It is further a noteworthy fact that the capital of Kosala is in the original Ramayana regularly called Ayodhya, while the Buddhists, Jains, Greeks, and Patanjali always give it the name of Saketa. Now in the last book of the Ramayana we are told that Rama's son, Lava, fixed the seat of his government at cravasti, a city not mentioned at all in the old part of the epic; and in Buddha's time King Prasenajit of Kosala is known to have reigned at cravasti. All this points to the conclusion that the original Ramayana was composed when the ancient Ayodhya had not yet been deserted, but was still the chief city of Kosala, when its new name of Saketa was still unknown, and before the seat of government was transferred to cravasti.

Again, in the old part of Book I., Mithila and Vicala are spoken of as twin cities under separate rulers, while we know that by Buddha's time they had coalesced to the famous city of Vaicali, which was then ruled by an oligarchy.

The political conditions described in the Ramayana indicate the patriarchal rule of kings possessing only a small territory, and never point to the existence of more complex states; while the references of the poets of the Mahabharata to the dominions in Eastern India ruled by a powerful king, Jarasandha, and embracing many lands besides Magadha, reflect the political conditions of the fourth century B.C. The cumulative evidence of the above arguments makes it difficult to avoid the conclusion that the kernel of the Ramayana was composed before 500 B.C., while the more recent portions were probably not added till the second century B.C. and later.

This conclusion does not at first sight seem to be borne out by the linguistic evidence of the Ramayana, For the epic (arsha) dialect of the Bombay recension, which is practically the same as that of the Mahabharata, both betrays a stage of development decidedly later than that of Panini, and is taken no notice of by that grammarian. But it is, for all that, not necessarily later in date. For Panini deals only with the refined Sanskrit of the cultured (cishta), that is to say, of the Brahmans, which would be more archaic than the popular dialect of wandering rhapsodists; and he would naturally have ignored the latter. Now at the time of the Acoka inscriptions, or hardly more than half a century later than Panini, Prakrit was the language of the people in the part of India where the Ramayana was composed. It is, therefore, not at all likely that the Ramayana, which aimed at popularity, should have been composed as late as the time of Panini, when it could not have been generally understood. If the language of the epic is later than Panini, it is difficult to see how it escaped the dominating influence of his grammar. It is more likely that the popular Sanskrit of the epics received general currency at a much earlier date by the composition of a poem like that of Valmiki. A searching comparative investigation of the classical Kavyas will probably show that they are linguistically more closely connected with the old epic poetry, and that they deviate more from the Paninean standard than is usually supposed.

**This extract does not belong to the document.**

"The electron barrier is the sheet's conduction edge less the Fermi level, and the hole barrier the Fermi level less its valence edge. The spacing is between the two facing planes of atoms. The work of separation parts the two without letting either relax.", "free_sheet": {"structure": "puckered", "lattice_A": [3.768, 4.628], "ionisation_energy_eV": 5.114, "electron_affinity_eV": 3.244}, "values": {"electron_barrier_eV": 0.92, "hole_barrier_eV": 0.95, "work_function_of_slab_underside_eV": 5.001, "vacuum_level_change_on_adding_sheet_eV": -0.494, "rigid_work_of_separation_J_per_m2": 1.188, "spacing_between_outer_planes_A": 2.435}, "cells": [{"contact_thickness": "5 planes", "contact_strains": [0.0195, -0.0414], "area_A2": 69.76, "weight": 0.5, "values": {"electron_barrier_eV": 0.918, "hole_barrier_eV": 0.953, "work_function_of_slab_underside_eV": 4.998, "vacuum_level_change_on_adding_sheet_eV": -0.495, "rigid_work_of_separation_J_per_m2": 1.2, "spacing_between_outer_planes_A": 2.435}, "largest_force_eV_per_A": 0.029, "structure_from_learned_potential": {"cell_A": [[7.537, 4.628, 0.0], [-7.537, 4.628, 0.0], [0.0, 0.0, 27.383]], "symbols": ["Ge", "Ge", "Se", "Se", "Ge", "Ge", "Se", "Se", "Ge", "Ge", "Se", "Se", "Ge", "Ge", "Se", "Se", "Cu", "Cu", "Cu", "Cu", "Cu", "Cu", "Cu", "Cu", "Cu", "Cu", "Cu", "Cu", "Cu", "Cu", "Cu", "Cu", "Cu", "Cu", "Cu", "Cu", "Cu", "Cu", "Cu", "Cu", "Cu", "Cu", "Cu", "Cu", "Cu", "Cu", "Cu", "Cu", "Cu", "Cu", "Cu", "Cu", "Cu", "Cu", "Cu", "Cu", "Cu", "Cu", "Cu", "Cu", "Cu", "Cu", "Cu", "Cu", "Cu", "Cu", "Cu", "Cu", "Cu", "Cu", "Cu", "Cu", "Cu", "Cu", "Cu", "Cu", "Cu", "Cu", "Cu", "Cu", "Cu"], "positions_A": [[-4.36, 12.658, 17.499], [-2.475, 15.009, 20.341], [-4.346, 13.326, 20.06], [-2.469, 15.576, 17.784], [-0.541, 8.038, 17.448], [1.286, 10.333, 20.383], [-0.584, 8.675, 20.078], [1.261, 11.011, 17.88], [-0.603, 12.741, 17.518], [1.284, 15.002, 20.341], [-0.599, 13.343, 20.13], [1.321, 15.543, 17.779], [3.16, 12.646, 17.586], [5.086, 14.979, 20.351], [3.185, 13.329, 20.113], [5.074, 15.591, 17.804], [-0.072, -0.068, 15.281], [1.663, 1.717, 15.297], [-0.647, 2.45, 15.184], [-2.979, 3.161, 15.242], [-5.261, 3.893, 15.248], [3.404, 3.547, 15.216], [1.087, 4.216, 15.25], [-1.217, 4.905, 15.315], [-3.523, 5.668, 15.287], [5.153, 5.322, 15.339], [2.815, 5.999, 15.24], [0.517, 6.705, 15.257], [-1.809, 7.432, 15.241], [-0.386, 7.832, 13.201], [-6.184, 4.984, 13.201], [-0.966, 1.068, 13.201], [4.251, 6.408, 13.201], [1.932, 7.12, 13.201], [3.092, 2.136, 13.201], [0.773, 2.848, 13.201], [-1.546, 3.56, 13.201], [-3.865, 4.272, 13.201], [4.831, 3.916, 13.201], [2.512, 4.628, 13.201], [0.193, 5.34, 13.201], [-2.126, 6.052, 13.201], [-0.773, 6.408, 11.134], [0.966, 8.188, 11.134], [6.184, 4.272, 11.134], [3.865, 4.984, 11.134], [1.546, 5.696, 11.134], [-4.831, 5.34, 11.134], [0.386, 1.424, 11.134], [-1.932, 2.136, 11.134], [-4.251, 2.848, 11.134], [-3.092, 7.12, 11.134], [2.126, 3.204, 11.134], [-0.193, 3.916, 11.134], [-2.512, 4.628, 11.134], [-1.16, 4.984, 9.064], [0.58, 6.764, 9.064], [-1.739, 7.476, 9.064], [3.478, 3.56, 9.064], [1.16, 4.272, 9.064], [-5.218, 3.916, 9.064], [0.0, 0.0, 9.064], [5.218, 5.34, 9.064], [2.899, 6.052, 9.064], [-3.478, 5.696, 9.064], [1.739, 1.78, 9.064], [-0.58, 2.492, 9.064], [-2.899, 3.204, 9.064], [-1.546, 3.56, 7.0], [0.193, 5.34, 7.0], [-2.126, 6.052, 7.0], [3.092, 2.136, 7.0], [0.773, 2.848, 7.0], [1.932, 7.12, 7.0], [-0.386, 7.832, 7.0], [4.831, 3.916, 7.0], [2.512, 4.628, 7.0], [-3.865, 4.272, 7.0], [-6.184, 4.984, 7.0], [-0.966, 1.068, 7.0], [4.251, 6.408, 7.0]]}, "structure_after_dft": {"cell_A": [[7.537, 4.628, 0.0], [-7.537, 4.628, 0.0], [0.0, 0.0, 27.383]], "symbols": ["Ge", "Ge", "Se", "Se", "Ge", "Ge", "Se", "Se", "Ge", "Ge", "Se", "Se", "Ge", "Ge", "Se", "Se", "Cu", "Cu", "Cu", "Cu", "Cu", "Cu", "Cu", "Cu", "Cu", "Cu", "Cu", "Cu", "Cu", "Cu", "Cu", "Cu", "Cu", "Cu", "Cu", "Cu", "Cu", "Cu", "Cu", "Cu", "Cu", "Cu", "Cu", "Cu", "Cu", "Cu", "Cu", "Cu", "Cu", "Cu", "Cu", "Cu", "Cu", "Cu", "Cu", "Cu", "Cu", "Cu", "Cu", "Cu", "Cu", "Cu", "Cu", "Cu", "Cu", "Cu", "Cu", "Cu", "Cu", "Cu", "Cu", "Cu", "Cu", "Cu", "Cu", "Cu", "Cu", "Cu", "Cu", "Cu", "Cu"], "positions_A": [[-4.395, 12.67, 17.529], [-2.467, 15.023, 20.374], [-4.351, 13.348, 20.12], [-2.453, 15.555, 17.792], [-0.531, 8.053, 17.469], [1.285, 10.373, 20.404], [-0.599, 8.725, 20.149], [1.277, 11.005, 17.859], [-0.555, 12.79, 17.582], [1.297, 15.034, 20.392], [-0.582, 13.353, 20.212], [1.315, 15.527, 17.806], [3.188, 12.654, 17.62], [5.089, 15.041, 20.366], [3.197, 13.37, 20.181], [5.09, 15.645, 17.777], [-0.076, -0.071, 15.253], [1.658, 1.726, 15.277], [-0.652, 2.45, 15.196], [-2.98, 3.154, 15.222], [-5.269, 3.885, 15.237], [3.4, 3.533, 15.218], [1.081, 4.214, 15.231], [-1.223, 4.908, 15.276], [-3.529, 5.664, 15.266], [5.146, 5.316, 15.304], [2.813, 6.0, 15.215], [0.518, 6.708, 15.246], [-1.809, 7.428, 15.234], [-0.386, 7.832, 13.19], [-6.184, 4.984, 13.19], [-0.966, 1.068, 13.19], [4.251, 6.408, 13.19], [1.932, 7.12, 13.19], [3.092, 2.136, 13.19], [0.773, 2.848, 13.19], [-1.546, 3.56, 13.19], [-3.865, 4.272, 13.19], [4.831, 3.916, 13.19], [2.512, 4.628, 13.19], [0.193, 5.34, 13.19], [-2.126, 6.052, 13.19], [-0.773, 6.408, 11.126], [0.966, 8.188, 11.126], [6.184, 4.272, 11.126], [3.865, 4.984, 11.126], [1.546, 5.696, 11.126], [-4.831, 5.34, 11.126], [0.386, 1.424, 11.126], [-1.932, 2.136, 11.126], [-4.251, 2.848, 11.126], [-3.092, 7.12, 11.126], [2.126, 3.204, 11.126], [-0.193, 3.916, 11.126], [-2.512, 4.628, 11.126], [-1.16, 4.984, 9.061], [0.58, 6.764, 9.061], [-1.739, 7.476, 9.061], [3.478, 3.56, 9.061], [1.16, 4.272, 9.061], [-5.218, 3.916, 9.061], [0.0, 0.0, 9.061], [5.218, 5.34, 9.061], [2.899, 6.052, 9.061], [-3.478, 5.696, 9.061], [1.739, 1.78, 9.061], [-0.58, 2.492, 9.061], [-2.899, 3.204, 9.061], [-1.546, 3.56, 7.007], [0.193, 5.34, 7.007], [-2.126, 6.052, 7.007], [3.092, 2.136, 7.007], [0.773, 2.848, 7.007], [1.932, 7.12, 7.007], [-0.386, 7.832, 7.007], [4.831, 3.916, 7.007], [2.512, 4.628, 7.007], [-3.865, 4.272, 7.007], [-6.184, 4.984, 7.007], [-0.966, 1.068, 7.007], [4.251, 6.408, 7.007]]}}, {"contact_thickness": "6 planes", "contact_strains": [0.0195, -0.0414], "area_A2": 69.76, "weight": 0.5, "values": {"electron_barrier_eV": 0.923, "hole_barrier_eV": 0.948, "work_function_of_slab_underside_eV": 5.004, "vacuum_level_change_on_adding_sheet_eV": -0.493, "rigid_work_of_separation_J_per_m2": 1.177, "spacing_between_outer_planes_A": 2.435}, "largest_force_eV_per_A": 0.021, "structure_from_learned_potential": {"cell_A": [[7.537, 4.628, 0.0], [-7.537, 4.628, 0.0], [0.0, 0.0, 29.463]], "symbols": ["Ge", "Ge", "Se", "Se", "Ge", "Ge", "Se", "Se", "Ge", 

off the film's composition, with solid C favoured; a dose converts or removes nearly all of the main solid within reach, so the amounts may depend on that assumed depth", "425 to 650 °C": "self-limited growth, off the film's composition, with solid C favoured; a dose converts or removes nearly all of the main solid within reach, so the amounts may depend on that assumed depth"}, "°C": [100, 150, 200, 250, 300, 350, 400], "Ni in a cycle": [20, 24, 25, 25, 29, 39, 32], "Si in a cycle": [40, 47, 50, 50, 58, 78, 64], "Ni from the precursor alone": [0, 0, -0.005, 0, 0, 0, 0]}, "rev-vdW-DF2, if every adsorbate crowds every other": {"50 to 125 °C": "no growth of Ni2Si, with solid NiCl2 favoured", "150 °C": "self-limited growth, off the film's composition, with solid C favoured", "175 to 275 °C": "self-limited growth, off the film's composition; a dose converts or removes nearly all of the main solid within reach, so the amounts may depend on that assumed depth", "300 °C": "unlimited growth, off the film's composition, with solid NiCl2 favoured; a dose converts or removes nearly all of the main solid within reach, so the amounts may depend on that assumed depth", "325 to 650 °C": "unlimited growth, off the film's composition; a dose converts or removes nearly all of the main solid within reach, so the amounts may depend on that assumed depth"}, "rev-vdW-DF2, if a metal atom can join or leave the film with one halogen, as at a kink": {"50 to 125 °C": "self-limited growth, off the film's composition; a dose converts or removes nearly all of the main solid within reach, so the amounts may depend on that assumed depth", "150 to 225 °C": "unlimited growth, off the film's composition, with solid NiCl2 favoured; a dose converts or removes nearly all of the main solid within reach, so the amounts may depend on that assumed depth", "250 to 650 °C": "unlimited growth, off the film's composition, with solid C favoured; a dose converts or removes nearly all of the main solid within reach, so the amounts may depend on that assumed depth"}}, "one_simulated_cycle": {"about": "Cycle 3 of rev-vdW-DF2's simulation at 100 °C, on each nm². Only the largest amounts are given.", "doses": [{"dose": "NiCl2", "gases_given_off_less_taken_up": {"SiCl2(g)": 11, "[NiCl2]2(g)": -7.7, "SiCl4(g)": 0.18, "SiHCl3(g)": 0.024, "NiCl2(g)": 0.0051}, "left_after_its_purge": {"Cl*": 7.0, "SiCl3*": 1.9, "SiCl*": 1.3, "SiCl2*": 1.1}, "change_in_solids": {"Ni2Si(s)": 10, "NiSi2(s)": -5.0, "Ni3Si2(s)": 0.023}}, {"dose": "SiH3CH3", "gases_given_off_less_taken_up": {"SiH3CH3(g)": -46, "CH4(g)": 45, "H2(g)": 43, "SiH2Cl2(g)": 2.4, "SiHCl3(g)": 0.63, "SiCl3CH3(g)": 0.56, "SiCl2(g)": 0.21}, "left_after_its_purge": {"Si*": 15, "Cl*": 7.2}, "change_in_solids": {"NiSi2(s)": 20, "Ni2Si(s)": -10, "Ni3Si2(s)": -0.023}}]}, "simulated_window_up_to_400_°C": {"rev-vdW-DF2": "none", "r²SCAN+rVV10": "none", "optB88-vdW": "none", "RPBE": "none", "agreement": "No functional has one.", "rev-vdW-DF2, if every adsorbate crowds every other": "none", "rev-vdW-DF2, if a metal atom can join or leave the film with one halogen, as at a kink": "none", "self-limited growth, without the window's other conditions": {"rev-vdW-DF2": "50 to 150 °C", "r²SCAN+rVV10": "50 to 150 °C", "optB88-vdW": "50 to 175 °C", "RPBE": "50 to 300 °C"}}}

In style the Ramayana is already far removed from the nave popular epic, in which the story is the chief thing, and not its form. Valmiki is rich in similes, which he often cumulates; he not infrequently uses the cognate figure called rupaka or "identification"

(e.g. "foot-lotus") with much skill, and also occasionally employs other ornaments familiar to the classical poets, besides approximating to them in the style of his descriptions. The Ramayana, in fact, represents the dawn of the later artificial poetry (kavya), which was in all probability the direct continuation and development of the art handed down by the rhapsodists who recited Valmiki's work. Such a relationship is distinctly recognised by the authors of the great classical epics (mahakavis) when they refer to him as the adi-kavi or "first poet."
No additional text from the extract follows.